- **Brief**
Using the article on the Vineyard Haven Band, decide whether each statement below agrees with it, answering yes or no and quoting the exact words that settle the matter.
1. In the summer, the band grows to approximately 35 players.
2. The trailer driven to the Sailing Camp Park is blue.
3. Julie Schilling taught at the Tisbury School for 37 years.

Brothers Frank and Peter Dunkl drive a very large truck with a red trailer filled with band equipment up to the Sailing Camp Park every Monday night. The trailer is embellished with the words “The Vineyard Haven Band,” and it’s filled with equipment for the band’s weekly 7:30 pm practice. According to historian Tom Dresser in a story he wrote several years ago, the Vineyard Haven Band is “the oldest continuous, nonprofit cultural program on Martha’s Vineyard.”

Frank Dunkl said there’s another rarity found in the band’s beginnings: “In 1868 the band was founded by Union and Confederate soldiers who returned from the Civil War,” Mr. Dunkl said. “Back then it was the Vineyard Haven Silver Cornet Band.”

Mr. Dresser’s article notes that the band started when “Eighteen Civil War veterans (both blue and gray) organized the Vineyard Haven Silver Cornet Brass Band to play at the West Tisbury Agricultural Association Fair.”

Today the band is made up of about 15 core members, according to longtime member Martha Child, and the total swells to approximately 35 in the summer. Players move in and out of the practices and performances during the season. Practice begins in June and continues through August.

“I’ve been in the band since 1968,” Ms. Child said. “My dad played trumpet in the band for 60 years. In the late ’60s they allowed women in; before that it was an all-male band.” She said her family always bought station wagons so they could lug around all the music stands in the back.

Frank Dunkl said it was unfortunate that it took so long before the band accepted female members. “It was a long time before they let ladies in, which was a shame because women have sharper minds,” he said at last Monday’s practice. He’s been playing the French horn for 65 years, with the Vineyard Haven Band since the 1980s, and also with the Vineyard Classic Brass Band.

The Vineyard Haven Band plays every Sunday in the summer, alternating venues between Owen Park in Vineyard Haven and Ocean Park in Oak Bluffs. They play for major summer events as well, culminating in Grand Illumination Night every August at the Tabernacle. In the off-season, some members play for the high school musicals.

 

Tisbury Fire Chief John Schilling has the honor of being the longest-playing member — 50 years. He’s been playing trumpet with the band since the summer he turned 12. “I was in the band at the Tisbury School in junior high, and my friend’s dad played in the band, so we started going. It was a good way to keep playing over the summer.”

John even managed to get his wife Julie involved in the band — she’s the current director. “She used to come visit me in the summer, and from day one she knew Sunday night was band night,” John said.

Julie Schilling leading a show at Owen Park in 2013. —David Welch

At last Monday’s practice, Julie Schilling led the band through warmups with “Annabelle Lee,” and then moved them through a couple of rousing songs from the musicals “Chicago” and “Mary Poppins,” and even managed to rib her husband a little bit over his trumpet playing for a song called “Curtain Call.”

“If John gets this right, we can go home,” she told the band. Julie’s a retired music teacher from the Tisbury School, where she taught for 37 years.

“She’d rather be a player,” John said. “She plays clarinet and sax.”

The band is made up of a cross-section of Islanders, summer residents, and visitors, and it gives people a way to stay connected with music. Jim Athearn from Morning Glory Farm and Shauna Nute, a guidance counselor at the high school, both play in the band. Kirk Briggs, a carpenter, plays trumpet, and Mark Luce has been playing tuba with the band nearly as long as John Schilling has played trumpet.

- **Raw data**
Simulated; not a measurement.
{"formula": "Hf2NbAl", "space_group": "P4/mmm", "property": "relaxed structure and formation energy", "method": {"name": "r²SCAN", "program": "dft", "known_error": "On alloys and other crystals with few anions or none in our tests, it missed measured formation enthalpies by 0.05 eV per atom and volumes by 1.5% on average. Its competing phases and elements may have used any of our builds. Put on one zero, their energies agreed within 0.13 meV per atom in nine of ten, but about one magnetic run in fifty ended in another state."}, "notes": ["A learned potential took the relaxation's first steps, and DFT finished it. No distortion of lower symmetry was looked for, except any that an order of spins or orbitals brings, so the crystal may be unstable against one.", "The values with spin–orbit coupling rest on a further run, with no atom moved and the spins started along c. All the others leave it out.", "The hull is built from a list of measured and predicted phases of these elements, in the same method. Most of those were relaxed by a learned potential and then loosely by DFT, which in a few left the potential's cell as it was.", "In our tests the cohesive energies of 22 transition metals missed by 0.4 eV per atom on average, and a compound carries its elements' errors in proportion.", "The states at the Fermi level are averaged over about 0.1 eV.", "The formation energy is relative to hcp Hf, bcc Nb and fcc Al.", "r²SCAN can give a metal moments that are too large, or that the real one lacks, and can choose the wrong order."], "caution": "Some of these results are doubtful; see the notes after them.", "values": {"formation_energy_eV_per_atom": -0.224, "energy_above_hull_meV_per_atom": 46, "cohesive_energy_eV_per_atom": 5.91, "band_gap_eV": 0.0, "states_at_fermi_level_per_eV_per_atom": 0.68, "unenhanced_sommerfeld_coefficient_mJ_per_K2_per_mol_of_atoms": 1.59, "density_g_per_cm3": 10.24, "volume_Å3_per_atom": 19.33, "magnetic_order": "antiferromagnetic", "kind_of_order_is_decided_in_this_method": true, "net_moment_μB_per_formula_unit": 0.0, "formation_energy_with_spin_orbit_eV_per_atom": -0.227, "band_gap_with_spin_orbit_eV": 0.0, "states_at_fermi_level_with_spin_orbit_per_eV_per_atom": 0.73, "dimensions_of_bonding": 3, "is_polar": false, "nearest_neighbours_Å": {"Hf–Al": 2.96, "Hf–Nb": 2.96}, "neighbours": {"Hf": "4 Nb at 2.96 Å, 4 Al at 2.96 Å and 4 Hf at 3.14 Å [cuboctahedron]", "Nb": "8 Hf at 2.96 Å and 4 Al at 3.14 Å [cuboctahedron]", "Al": "8 Hf at 2.96 Å and 4 Nb at 3.14 Å [cuboctahedron]"}, "shortest_distances_of_other_pairs_Å": {"Nb–Nb": 3.93, "Al–Al": 3.93}, "lowest_mixture_of_other_formulas": [{"formula": "Hf2Nb2Al3", "space_group": "P6/mmm", "share_of_atoms": 0.583, "formation_energy_eV_per_atom": -0.462, "structure_is_by_analogy": true}, {"formula": "Hf", "share_of_atoms": 0.333}, {"formula": "Nb", "share_of_atoms": 0.083}], "energy_above_that_mixture_meV_per_atom": 46}, "structure": {"cell": {"a": 4.435, "c": 3.93}, "sites": [["Hf", "2e", 0, 0.5, 0.5], ["Nb", "1a", 0, 0, 0], ["Al", "1c", 0.5, 0.5, 0]], "relaxed_in": "r²SCAN", "before_relaxation": {"source": "a calculated one from the Alexandria database", "space_group": "P4/mmm", "cell": {"a": 4.413, "c": 3.997}, "sites": [["Hf", "2e", 0, 0.5, 0.5], ["Nb", "1a", 0, 0, 0], ["Al", "1c", 0.5, 0.5, 0]]}}, "notes_on_the_results": {"notes": ["Another structure of this formula, one built by analogy with a form of Ti₂NbAl, in space group Cmcm, lies 21 meV per atom below the crystal. That structure has a formation energy of −0.245 eV per atom and 19.3 Å³ per atom, and is listed with 8 atoms in its primitive cell. On its own mesh of k-points, that structure's gap is zero in r²SCAN.", "In its magnetic order, a distortion strains the crystal by up to 0.5%, which is averaged out in the structure that is given."]}, "run_times": {"relaxation_and_ground_state": ["The learned potential PET-MAD, first guess at the structure, which DFT may not use (4 atoms): 9 s on 4 vCPUs (Intel Xeon).", "r²SCAN single point, 8 runs: from 4 s (4 atoms, 384 k-points, light settings) to 24 s (8 atoms, 192 k-points, spin-polarised, light settings) on 4 vCPUs (Intel Xeon), summing to 1.8 min.", "r²SCAN single point (8 atoms, 1,458 k-points, spin-polarised): 31 s on 16 vCPUs (Intel Xeon).", "r²SCAN relaxation (4 atoms, 490 k-points, spin-polarised, 5 steps): 22 s on 4 vCPUs (Intel Xeon).", "r²SCAN relaxation, 3 runs (spin-polarised): from 20 s (4 atoms, 2,662 k-points, 5 steps) to 21 s (4 atoms, 2,916 k-points, 5 steps) on 16 vCPUs (Intel Xeon), summing to 61 s.", "r²SCAN single point (8 atoms, 192 k-points, spin-polarised, light settings): 1.7 min on 4 vCPUs (Intel Xeon).", "r²SCAN single point with band energies (8 atoms, 1,458 k-points, bands at 247 k-points, spin-polarised): 58 s on 16 vCPUs (Intel Xeon).", "r²SCAN single point with density of states (8 atoms, 128 k-points, 1,024-point k-mesh for the density of states, spin-polarised): 9 s on 16 vCPUs (AMD EPYC).", "r²SCAN+SOC single point with density of states (8 atoms, 128 k-points, 1,024-point k-mesh for the density of states): 26 s on 16 vCPUs (AMD EPYC).", "Together these used 66 vCPU-minutes."]}}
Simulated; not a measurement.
{"material": "amorphous Hf₄₀Si₃₄Al₂₆ oxynitride with 50% N", "nominal_atomic_percent": {"Al": 10.42, "Hf": 16.03, "N": 29.97, "O": 29.97, "Si": 13.62}, "how_its_cells_were_made": "The learned potential PET-MAD-S 1.6 cooled 6 melts of about 101 atoms (starting temperature 4200 to 4500 K) at 93 to 99 K/ps, with its pressure corrected to DFT's, to 45% of their starting temperature, and then to 300 K in a few ps. VASP, in r²SCAN+rVV10 without spin, then relaxed each glass's atoms and volume at 0 K. Springs kept the hot anions from pairing. So fast a quench leaves more disorder than a real glass has, and the composition may really crystallise or unmix.", "cell": "Number 5 of 6. One cell's values scatter about the glass's.", "atoms_in_the_cell": {"Al": 10, "Hf": 16, "N": 30, "O": 30, "Si": 14}, "structure": {"method": "A learned potential's quench, last relaxed in r²SCAN+rVV10 by our DFT code.", "cubic_cell_side_angstrom": 10.768, "positions_angstrom": {"Al": [[4.01, 8.73, 9.68], [7.82, 3.11, 10.16], [2.84, 2.76, 3.68], [2.7, 0.42, 5.33], [10.67, 9.73, 5.04], [1.87, 9.09, 7.31], [2.88, 4.66, 9.14], [0.26, 4.08, 2.76], [4.91, 3.01, 9.65], [3.41, 3.1, 6.73]], "Hf": [[6.03, 6.12, 9.95], [2.28, 2.99, 0.86], [0.36, 7.44, 9.0], [0.51, 7.59, 2.29], [6.23, 2.84, 4.81], [3.62, 8.93, 2.11], [8.51, 6.12, 1.36], [5.44, 1.33, 7.52], [7.81, 0.49, 9.47], [5.45, 9.9, 4.44], [8.64, 9.23, 3.24], [5.98, 3.81, 1.82], [10.67, 6.84, 5.71], [1.29, 10.16, 10.7], [5.38, 5.26, 6.94], [3.56, 5.55, 3.48]], "N": [[7.0, 5.99, 8.11], [10.49, 9.15, 9.73], [10.6, 8.15, 4.09], [7.67, 7.09, 3.33], [3.63, 2.02, 8.31], [2.64, 7.04, 2.22], [9.48, 8.2, 1.5], [4.75, 4.79, 9.16], [2.26, 1.58, 2.38], [7.24, 4.64, 0.21], [8.94, 7.0, 9.96], [8.81, 9.88, 5.23], [9.26, 5.37, 5.18], [5.17, 8.27, 3.18], [6.47, 2.11, 2.9], [6.3, 10.48, 8.31], [9.2, 0.49, 2.6], [5.21, 5.66, 2.29], [2.75, 2.18, 5.38], [1.65, 3.4, 9.6], [8.05, 8.53, 7.67], [5.3, 3.31, 6.64], [0.04, 9.16, 6.82], [1.48, 9.58, 1.94], [8.07, 1.7, 0.69], [2.96, 4.77, 7.29], [6.49, 2.2, 9.19], [1.72, 7.23, 7.21], [3.5, 10.32, 3.75], [2.12, 4.21, 2.72]], "O": [[1.11, 0.06, 4.45], [6.87, 10.3, 2.88], [9.19, 2.43, 9.18], [4.49, 3.62, 3.7], [1.3, 7.12, 0.0], [9.84, 6.51, 7.63], [4.43, 2.98, 0.6], [10.59, 2.91, 1.45], [10.16, 3.01, 6.78], [0.8, 1.24, 8.15], [8.12, 2.85, 5.3], [2.31, 1.07, 10.37], [2.33, 9.09, 9.06], [5.33, 8.09, 8.67], [3.88, 9.73, 0.33], [9.11, 0.44, 7.72], [5.78, 8.84, 6.11], [6.53, 5.12, 5.11], [3.98, 6.25, 5.49], [10.55, 3.27, 4.19], [3.03, 10.13, 6.62], [4.0, 7.18, 10.58], [10.56, 0.64, 0.21], [7.83, 4.65, 2.84], [1.52, 5.83, 5.04], [2.74, 5.02, 0.19], [6.72, 7.27, 0.93], [5.77, 0.9, 5.52], [7.9, 9.65, 10.58], [10.4, 5.67, 2.15]], "Si": [[7.56, 1.01, 2.31], [6.34, 8.95, 7.63], [9.53, 3.62, 5.37], [2.06, 1.92, 8.99], [2.72, 6.54, 0.61], [10.06, 1.88, 7.92], [6.12, 7.1, 2.48], [2.54, 6.06, 6.33], [9.13, 9.66, 6.89], [1.95, 0.09, 2.98], [9.75, 1.48, 1.29], [8.37, 6.92, 8.29], [7.84, 5.6, 4.23], [9.14, 8.61, 10.64]]}}, "density": {"method": "The volume that VASP's r²SCAN+rVV10 gave after the learned potential's quench.", "known_error": "It was 4% from the measured density (root mean square) in 45 oxide glasses and dense films.", "g_per_cm3": 5.88}, "thermal_conductivity": {"method": "Calculated by the harmonic theory of Allen and Feldman, in r²SCAN+rVV10 without spin, by our plane-wave PAW DFT code. That relaxed the cell's atoms again at its volume, to 0.003 eV/Å, and found its force constants by perturbation theory, at 500 eV and Γ. They were interpolated to 4×4×4 wavevectors, with the long-ranged forces of the Born charges. A mode's diffusivity sums its couplings to the others by the heat flux, and we gave that sum's delta function a Gaussian's standard deviation of 1.4 meV, which is four spacings of the lower half of the modes. The modes have Bose–Einstein statistics, and the structure is frozen at every temperature. Anharmonicity, the long free paths of sound waves, any electrons' heat and a film's interfaces are left out.", "known_error": "It usually reads low, and it failed its check on films. For about 55 bulk oxide glasses at room temperature, it gave a median 0.8 of the measured value, and 0.65 to 1.1 for eight in ten. About a quarter of those were measured as diffusivities, which we multiplied by our own heat capacities. For 19 oxide and nitride films the median was 0.8 too, but that range was 0.5 to 1.6, and it predicted the changes between one laboratory's films no better than assuming none. In–Zn and In–Ga–Zn oxides read 0.45 to 0.75, and no oxide of Hf or Zr could be checked. Other temperatures are nearly unchecked, and the cold values can be much lower still, as Si₃N₄'s was at 100 K.", "at_300_k_w_per_m_k": 0.671, "along_x_y_and_z_at_300_k_w_per_m_k": [0.65, 0.624, 0.738], "by_temperature_w_per_m_k": {"100 K": 0.306, "150 K": 0.433, "200 K": 0.533, "250 K": 0.611, "300 K": 0.671, "400 K": 0.752, "500 K": 0.802, "600 K": 0.834}}, "dielectric_response": {"method": "Perturbation theory in r²SCAN+rVV10 by our DFT code, on a shifted 2×2×2 mesh, with the ions' part from the harmonic modes at Γ. One soft mode can dominate that part in a cell.", "known_error": "These weren't themselves checked against measurements. In 356 oxide cells both constants were a median 2% above those of a method in VASP, whose static constant erred by about 25% against measured oxides. That one was 1.6 to 1.8 times too high for five of nine films with much La or Zr, and only 0.4 to 0.6 of the four highest measured constants, those of Nb₂O₅, SrTa₂O₆, LaLuO₃ and a bismuth borate.", "electronic_dielectric_constant": 4.29, "static_dielectric_constant": 12.7, "mean_born_charges_e": {"Al": 2.66, "Hf": 4.56, "N": -2.69, "O": -2.21, "Si": 3.39}}, "run_times": ["r²SCAN+rVV10 relaxation, perturbation theory with a field and Allen–Feldman sums in our DFT code (100 atoms): 476 s on 16 vCPUs (AMD EPYC)."]}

- **Written solution**
1. Yes: "the total swells to approximately 35 in the summer"
2. No: "a very large truck with a red trailer"
3. Yes: "a retired music teacher from the Tisbury School, where she taught for 37 years"